Requirement
From the line containing "Pb substituting for" down to the final line of the entries below, restate each line word for word and add nothing.

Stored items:
• • • •

Relaxed structures: InGa3As4

In InGa3As4, one In atom in 4 was replaced by Mg or Pb. All runs used one cell of 32 atoms, in which the atoms and the lattice relaxed.

Mg substituting for In in InGa3As4 (P-43m), 1 in 4, relaxed in PBEsol:
{"group": "I-43m", "cell": {"a": 11.513}, "sites": [["As", "8c", 0.1274, 0.1274, 0.8726], ["As", "24g", 0.1295, 0.1295, 0.3694], ["Ga", "24g", 0.0025, 0.2491, 0.7509], ["In", "6b", 0, 0, 0.5], ["Mg", "2a", 0, 0, 0]]}

Pb substituting for In in InGa3As4 (P-43m), 1 in 4, relaxed in PBEsol:
{"group": "I-43m", "cell": {"a": 11.596}, "sites": [["As", "8c", 0.1353, 0.1353, 0.8647], ["As", "24g", 0.1293, 0.1293, 0.3705], ["Ga", "24g", 0.0011, 0.2515, 0.2515], ["In", "6b", 0, 0, 0.5], ["Pb", "2a", 0, 0, 0]]}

• • • •

Solution for this problem
Pb substituting for In in InGa3As4 (P-43m), 1 in 4, relaxed in PBEsol:
{"group": "I-43m", "cell": {"a": 11.596}, "sites": [["As", "8c", 0.1353, 0.1353, 0.8647], ["As", "24g", 0.1293, 0.1293, 0.3705], ["Ga", "24g", 0.0011, 0.2515, 0.2515], ["In", "6b", 0, 0, 0.5], ["Pb", "2a", 0, 0, 0]]}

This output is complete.